It’s hard to bring myself to read all the chaos I wrote when I frequented this place years back. I’m not going to pretend that I’ve “made it” now and life is nothing but amazing. But damn I’ve come a long ass way. While there’s probably something of value hidden in all those words, I think it would be very painful to go back and re-live. Even knowing that, I’m still not sure I’m ready to delete whole books of my past. Its really not that easy to just erase a piece of who you were. I think maybe seeing all that has made it harder for me to come here. At least for now, I’ve made private all the old entries until I decide to shed myself of them.

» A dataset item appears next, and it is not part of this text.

DFT results

LDA predicts that HfRh3 [Pm-3m, #221] (under an applied pressure of 8 GPa) has a density of states within about 0.2 eV of the Fermi energy of 0.845 states/eV per atom and a mean magnitude of the group velocity on the Fermi surface of 4.468 10⁵ m/s. HSE06@PBE predicts that BaZrO2Cl2 [P4mm, #99] (under an applied pressure of 16 GPa) has a calculated lowest direct band-gap energy E_dir of 4.171 eV. PBEsol gives NaHgP [P63mc] a shear modulus (VRH average) of 13.37 GPa, a Young's modulus E in the Hill approximation of 35.36 GPa, an elastic constant C11 of 97.31 GPa, an elastic constant C12 of 47.85 GPa, an elastic constant C13 of 5.83 GPa and an elastic constant C33 of 37.68 GPa. r2SCAN+rVV10 predicts that Co2TiWO8 [Amm2, #38] (constrained to the Co2ZrWO8 lattice) has a maximum local spin moment of 2.810 Bohr magnetons. PBEsol gives a freestanding sheet of CrCl3 (constrained to the CrBr3 lattice) an avg. NN distance rNN of 2.365 Å, a height difference Δz between the highest and lowest atoms of 2.555 Å and a ⟨dNN⟩ (Cl site, 2-fold coordination) of 2.365 Å. LDA gives AlB5N6 [Cm] (+2.4% biaxial strain in the (001) plane, other dimensions held) (remark: doubtful) a me* of 0.68 mₑ. PBEsol predicts that GeO2 [Pa-3] (at 6 GPa) has a calculated VBM–CBM gap of 1.42 eV. When GeO2 (rutile, P42/mnm) at ambient pressure is measured, the band gap is 4.68 eV (10 K, optical absorption). LDA gives Ge2SSe [Pmn2_1, #31] an atomic volume of 20.5 Å³ per atom.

My struggles are not the same now. I’ve found new ones- but ones I want in my life and lead it upward. I still feel the need to empty my mind, I suppose that’s why I’m here yet again. Life is happy now and very full but I have discovered that I need more time to center thoughts and be creative.

Its strange how after you stop living in survival mode, you realize how malnourished your spirit has been. You easily recognize what it needs, once you’ve known what it feels like to be depleted. You also notice it in others. I wish I could find a way to help heal all the hearts out there hurting. I know what it’s like to sit with pain, fear and hopelessness. In some ways I’ve hardened and callused over with each blow life has delivered but my empathy and compassion for people has grown even more.

My drive to work on myself as a person has grown as well. Perhaps those are some of the most important thoughts that I need to organize. What am I trying to accomplish? What is the best version of myself and what do I need to work on? That may take some careful consideration and some very real self examination. I’m going to hold myself to doing something DAILY to improve myself. That honestly shouldn’t be too hard, it really doesn’t take very long to work at something once each day. The hard part is choosing what needs the most help or what would gain the most momentum at the moment.

I also think daily gratitude matters. It doesn’t have to be a big long list. Just really focus on the feeling and how it changes your world.

I’m grateful for the ability to string all these words together to settle my headspace and organize my plans. I’m grateful for this comfort that I find in myself now and the quiet time I have to enjoy it.


Spirit Song July 20, 2021

I'm delighted to see you here again and know you are doing well. I have missed hearing from you, but grateful to see you occasionally on FB. I am so proud of the strength I see after the struggle that wasn't able to take you down.

InspiredBy Spirit Song ⋅ July 26, 2021

You have always been here to support me and that means SO much to me!